On my return, I wasn’t overcome by rapture of love regained but instead felt something more cerebral, more tangible. There were finally people at my club with whom I could identify, after so many players who had presumably learned of the club through their agent. This last two years have felt markedly different from any of the other new dawns that we’ve seen.

Tottenham seems to have undergone a much-needed detox, and ironically for me it’s the hand of Levy who has orchestrated it after all. Almost as if the Football Club has woken sweating and disorientated from a bad dream, the crass apprentices have been denied their prize in the nick of time. There before us now in lilywhite are the embodiment of vitalised, focused modernity.

No one has epitomised it more for me than Ryan Mason; he wasn’t perfect, but for me his imperfections served only to emphasise his value. Never going to Madrid for sure, but he’d go through you at a moment’s notice, and that’s not to deny the talent he showed with the ball as well. It was a very sad day for me when he signed for Hull, and feels like a story cut far too short; by injury, luck, and by the lack of sentimentality by which Pochettino has transformed our previously bloated, self-interested club.

In years to come we’ll perhaps eulogise about Kane, Toby and Jan, or Dier, but personally I’ll always thank Ryan Mason for bringing me home for this team. He is, after all, one of our own.

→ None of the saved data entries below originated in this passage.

1. Zr5TiN6 (C2/m), Hf_{Zr} (site 1 of 3), on 1 of 15 sublattice sites: r2SCAN+SOC density of states N(E) averaged over approximately E_F ± 0.4 eV 0.372 states/eV per atom
2. Hf6SiBi2 (P31m), Va_{Hf}^{0} (11-fold site), 27-atom supercell: r2SCAN density of states N(E) averaged over approximately E_F ± 0.4 eV 0.400 states/eV per atom
3. MgTiCu4In2 (P4/mmm), Sc substituting for Ti, 1 in 4: PBEsol density of states N(E) averaged over approximately E_F ± 0.4 eV 0.347 states/eV per atom
4. Fe4Al3B2 (P4/mmm): OFR2 density of states N(E) averaged over approximately E_F ± 0.4 eV 0.485 states/eV per atom
5. Ru2Rh3Co5 (P3m1): PBEsol density of states N(E) averaged over approximately E_F ± 0.4 eV 1.199 states/eV per atom, near-E_F spin polarization -8.57 %, maximum local spin moment 1.773 μB
6. Sc3In5 (Cmmm), Al_{In} (site 3 of 3), on 1 of 20 sublattice sites: optPBE-vdW density of states N(E) averaged over approximately E_F ± 0.4 eV 0.652 states/eV per atom
7. TiMo2Si2C5 (P3m1), Va_{C}^{0} (site 2 of 5), 40-atom supercell: LDA density of states N(E) averaged over approximately E_F ± 0.4 eV 0.492 states/eV per atom
8. La4FeCuCo2Ge8 (Cm): LDA density of states N(E) averaged over approximately E_F ± 0.4 eV 0.582 states/eV per atom
9. CuAl2O4 (copper(II) aluminate) (Fd-3m): optB88-vdW density of states N(E) averaged over approximately E_F ± 0.4 eV 0.499 states/eV per atom, near-E_F spin polarization -63.36 %, maximum local spin moment 0.615 μB
10. Au6Zn8Ga (R-3): HSE06 density of states N(E) averaged over approximately E_F ± 0.4 eV 0.225 states/eV per atom
11. D022 VAl3 (I4/mmm), Rh substituting for Al (site 2 of 2), 1 in 27: r2SCAN density of states N(E) averaged over approximately E_F ± 0.4 eV 0.459 states/eV per atom
12. Sr6Ga9Al14Zn (C222): r2SCAN density of states N(E) averaged over approximately E_F ± 0.4 eV 0.227 states/eV per atom
13. Au3In4 (I-43d), Hg_{Au}, on 1 of 12 sublattice sites: HISS density of states N(E) averaged over approximately E_F ± 0.4 eV 0.265 states/eV per atom
14. Ti7MoC4 (R3m), Va_{C}^{0} (next to 6 Ti), 24-atom supercell: PBEsol density of states N(E) averaged over approximately E_F ± 0.4 eV 0.795 states/eV per atom
15. Cu5Sn (F-43m), neutral Cu vacancy (6-fold site), 24-atom cell: r2SCAN density of states N(E) averaged over approximately E_F ± 0.4 eV 0.386 states/eV per atom
16. TaW4Si10 (I4/mmm), Re substituting for W (site 1 of 2), 12.5% Re: optB88-vdW density of states N(E) averaged over approximately E_F ± 0.4 eV 0.175 states/eV per atom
Calculated properties

Q: What does r2SCAN+rVV10 give for La$_4$Te$_3$S$_4$ (space group #12)?
A: The energy separation between the two highest valence bands is 0.14 eV.

Q: What does r2SCAN+rVV10 give for LiTlHg$_2$S$_4$ (space group #121)?
A: The energy separation between the two highest valence bands is 0.00 eV.

Task: estimate the r2SCAN+rVV10 result for SrGe$_2$Br$_6$ (space group #14).
Answer: energy separation between the two highest valence bands 0.16 eV

Task: estimate the r2SCAN+rVV10 result for PaHCl$_6$ (space group #2).
Answer: energy separation between the two highest valence bands 0.18 eV

Q: What does r²SCAN give for LaAg3P2S8 (space group C2/c)?
A: The energy separation between the two highest valence bands is 0.01 eV.

Task: estimate the r2SCAN+rVV10 result for C10H10ClNO3 (space group P-1).
Answer: energy separation between the two highest valence bands 0.01 eV

Task: estimate the r2SCAN+rVV10 result for BiIn$_2$GaS$_6$ (space group #15).
Answer: energy separation between the two highest valence bands 0.00 eV

Task: estimate the r2SCAN+rVV10 result for C$_6$H$_6$B$_2$O$_4$F$_2$ (space group #2).
Answer: energy separation between the two highest valence bands 0.46 eV

Task: estimate the r²SCAN result for Pb$_2$BrF$_3$ (space group #12).
Answer: energy separation between the two highest valence bands 0.00 eV

Task: estimate the r2SCAN+rVV10 result for CsSmTiS4 (space group P21/m).
Answer: energy separation between the two highest valence bands 0.08 eV

Task: estimate the r²SCAN result for LaAlO$_3$ (lanthanum aluminium oxide) (space group #74).
Answer: energy separation between the two highest valence bands 0.01 eV

Task: estimate the r2SCAN+rVV10 result for C13H12BrN3O4 (space group Cc).
Answer: energy separation between the two highest valence bands 0.00 eV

[DFT (LDA)] In2SnS (I-42d): formation energy per atom = -0.23 eV/atom
[DFT (LDA)] NbOsSb (F-43m): average volume per atom = 19.2 A^3/atom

Calculated properties

We ran r²SCAN on Hg₂Pb₂AsP₂Sb [C2, monoclinic] and found that its calculated density is 7.439 g cm⁻³, its average nearest-neighbor distance is 2.634 Å, its lattice parameter a is 13.96 Å, its unit-cell edge length b is 6.160 Å, its unit-cell parameter c is 6.226 Å and its lattice angle β of the conventional cell is 116.4 °.

When the Ir-Pd-Pt compound Ir₄PdPt₃ [I4/mmm, tetragonal] is calculated with r²SCAN, the calculated density is 20.67 g cm⁻³, the average nearest-neighbor distance is 2.742 Å, the lattice parameter a is 5.516 Å, the unit-cell parameter c is 7.711 Å and the average Ir-site bond length (12 nearest neighbors) is 2.748 Å.

We ran r²SCAN on NaCl-type CaTe ((110) biaxial strain, ε = +4.5%) and found that its calculated density is 4.013 g cm⁻³, its average nearest-neighbor distance is 3.227 Å, its minimum first-shell distance around Te is 3.227 Å, its maximum first-shell Te–neighbour separation r_max is 3.338 Å and its ε_zz (z normal to the (110) plane) is -2.573 %. Experimentally, unstrained CaTe (B1, Fm-3m) has a density of 4.33 g/cm³.

When AlIn2Se2O2 [C2/m] is calculated with r²SCAN, the calculated density is 6.023 g cm⁻³, the average nearest-neighbor distance is 2.214 Å, the lattice parameter a is 10.40 Å, the unit-cell edge length b is 2.864 Å, the unit-cell parameter c is 8.743 Å and the lattice angle β of the conventional cell is 109.0 °.

We ran HSE06 on lanthanum gallium telluride (LaGaTe₂) [Pmc2₁, orthorhombic] and found that its calculated density is 6.560 g cm⁻³, its average nearest-neighbor distance is 2.882 Å, its lattice parameter a is 4.462 Å, its unit-cell edge length b is 6.259 Å, its unit-cell parameter c is 8.407 Å and its average Te nearest-neighbor distance is 2.793 Å.

When tin silicide (SnSi₇) [Pmm2, orthorhombic] is calculated with PBEsol, the calculated density is 3.038 g cm⁻³, the average nearest-neighbor distance is 2.377 Å, the lattice parameter a is 3.933 Å, the unit-cell edge length b is 7.879 Å, the unit-cell parameter c is 5.561 Å and the average Sn-site bond length (4 nearest neighbors) is 2.550 Å.

When Mg₂Zn₂SnSiO₈ [C2/m, monoclinic] is calculated with r²SCAN, the calculated density is 5.126 g cm⁻³, the average nearest-neighbor distance is 1.892 Å, the lattice parameter a is 10.27 Å, the unit-cell edge length b is 5.877 Å, the unit-cell parameter c is 5.966 Å and the lattice angle β of the conventional cell is 125.2 °.

We ran r²SCAN on Cs4KCuO2Te [P4/mmm] and found that its calculated density is 4.066 g cm⁻³, its average nearest-neighbor distance is 2.668 Å, its lattice parameter a is 6.030 Å, its unit-cell parameter c is 8.918 Å and its average Te-site bond length (12 nearest neighbors) is 4.002 Å.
Simulation summary

BaAu2Ge2 in I4/mmm | r²SCAN | ε″ (interband, 3 eV): 9.8 | ε″ (interband, 5 eV): 5.7
Ta3MoCo2 in Fmm2 | r²SCAN | ε″ (interband, 0.5 eV): 87 | ε″ (interband, 0.75 eV): 61 | ε″ (interband, 1 eV): 48 | ε″ (interband, 1.25 eV): 43 | ε″ (interband, 1.5 eV): 39 | ε″ (interband, 2 eV): 31
Ta2SeS2 in P21/m | r²SCAN | ε″ (interband, 0.5 eV): 35 | ε″ (interband, 0.75 eV): 18 | ε″ (interband, 1 eV): 13 | ε″ (interband, 1.25 eV): 11 | ε″ (interband, 1.5 eV): 8.4 | ε″ (interband, 2 eV): 5.7
CaPd4Si4 in P42/nmc | r²SCAN | ε″ (interband, 0.5 eV): 28 | ε″ (interband, 0.75 eV): 37 | ε″ (interband, 1 eV): 31 | ε″ (interband, 1.25 eV): 30 | ε″ (interband, 1.5 eV): 24 | ε″ (interband, 2 eV): 22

Calculated properties

r2SCAN+D4 predicts that GaAsH2Cl2 [Imm2] has a density of 2.85 g/cm³ and an energy above competing phases of 5 meV/atom.
r²SCAN predicts that KLiZnO2 [#156] has a net magnetic moment of 0.00 μB per atom.
HSE06+D3 gives scheelite-type CaSeO4 a formation energy of -1.79 eV per atom. As measured, CaSeO4 (phase not stated) has a formation enthalpy of -1112.1 kJ/mol (powder, 298 K, solution calorimetry).
r²SCAN predicts that Mg3Tl [I4/mmm] has a volume of 22.7 Å³ per atom.
r²SCAN predicts that LaMgPd [#189] has a formation energy of -0.67 eV per atom.
r²SCAN gives alpha-SnS a mean electron effective mass of 0.27 electron masses. Measurements on it find an electron mass of 0.45 m_e (orthorhombic, density-of-states).
r²SCAN predicts that ScAuBe [#62] has a formation energy of -0.58 eV per atom.
r2SCAN+rVV10 gives CaB2O4 [#5] a formation energy of -2.94 eV per atom. As measured, CaB2O4 (Pbcn) has a formation enthalpy of -2077 kJ/mol, or -3.075 eV/atom (298 K).
r²SCAN predicts that Cs3NaGe4 [Cmcm] has a formation energy of -0.26 eV per atom.
r²SCAN predicts that Li17Sr6Ni6 [#225] has a volume of 21.0 Å³ per atom.
PBEsol with the coupling to phonons predicts that Ra5Ba [Cmmm] has a Sommerfeld coefficient γ of 18.94 mJ/(mol K²).
r2SCAN+rVV10 predicts that Mg2BiI [#164] has a volume of 30.8 Å³ per atom.
r2SCAN+rVV10 gives ordered K0.5Na1.5BeI4 [#26] a theoretical least direct gap of 4.64 eV.
r²SCAN predicts that AgS [#194] has a net magnetic moment of 0.00 μB per atom.
HSE gives olivine-type LiMgAsO4 a theoretical band gap of 5.85 eV.
r²SCAN predicts that YB3O6 [#1] has a static dielectric constant of 6.4.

As₂S₃O₁₂ in P2₁/c was studied in r²SCAN+rVV10, where its formation energy equals -1.3 eV/atom.
NdMn₃V₄O₁₂ in R3̄ was studied in r²SCAN+U, where its mean spins with what they induce (Mn) equals 4 μB.
Within r²SCAN+rVV10, TmSc₂In₃Te₆ in C2/m is found to have a volume of 31 Å³/atom.
Within DFT-r2SCAN, Zr₂FeZn in P4/mmm is found to have an interband ε2 (3 eV) of 17 and an interband ε2 (5 eV) of 7.0.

DFT results

compound & space group & theory & cell volume per atom [A^3/atom] \\
\hline
BaHfSe$_3$ & #61 & r2SCAN meta-GGA & 29.0 \\
TiWO$_5$ & #2 & HSE06 hybrid DFT & 11.2 \\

DFT results

crystal, case, functional, remark, quadrupole coupling C_Q of ¹⁷O [MHz], field-gradient asymmetry η
amorphous InGaZnO4 of low density (4.75 g/cm³), "O atom (bonded to 1 In and 2 Zn; 2.76 Å from the defect) at an O vacancy holding one H (charge +1; as H on metal; the missing O was bonded to 1 Ga and 3 Zn; nearest metals Ga at 1.7 Å, Zn at 2.0 Å, Zn at 2.3 Å, Zn at 2.6 Å and Ga at 3.8 Å)", r2SCAN, such values missed their lab check; a learned potential made the glass, 5.71, 0.54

All views and opinions expressed in this article are the views and opinions of the writer and do not necessarily represent the views of The Fighting Cock. We offer a platform for fans to commit their views to text and voice their thoughts. Football is a passionate game and as long as the views stay within the parameters of what is acceptable, we encourage people to write, get involved and share their thoughts on the mighty Tottenham Hotspur.

Ritch Grove

1 Comment

  1. Charlie
    24/01/2017 @ 2:48 pm

    Great article, thanks. I love these personal stories. We each have one. Many Spurs fans seem to have more interesting ones than fans of other clubs for whatever reason; probably something to do with our rollercoaster, false dawn and yet glamorous history, falling in and out of love.

    You wrote before Ryan’s head injury at Chelsea. I do sincerely hope he can make a full recovery as a person first, and then as a top footballer. I remember that moment against Forest too. Even at the time, let alone with hindsight, it seemed more than just a turning point in a match. A signpost to a future.

    And somehow his brave goal away at Sunderland was another turning point. I was on business in USA that day and saw the score flash through on my phone, only later reading about the injury Ryan suffered scoring it. A wrong turn in a career.

    Everything I know about Poch leads me to believe he was simply being ‘cruel to be kind’ with Ryan Mason. The boy’s talent and aptitude deserve a proper career playing every week at a PL Club. He might love Spurs as much as us and so make the wrong personal decision by staying too long, striving for a first team place no longer there for him. The Hulls of this world need many more Ryan Masons. But Poch’s midfield needs more than Ryan could provide us.

    I could never understand pockets of criticism of Ryan on some Spurs fan forums and pubs. Criticise a player for taking the money without trying, kissing the badge without really caring. But don’t criticise a man giving his best just because he isn’t quite Modric, Dembele or Kane.

    Especially when he is, indeed, ‘one of our own’.
    I hope he returns to our new stadium to a rousing reception many times.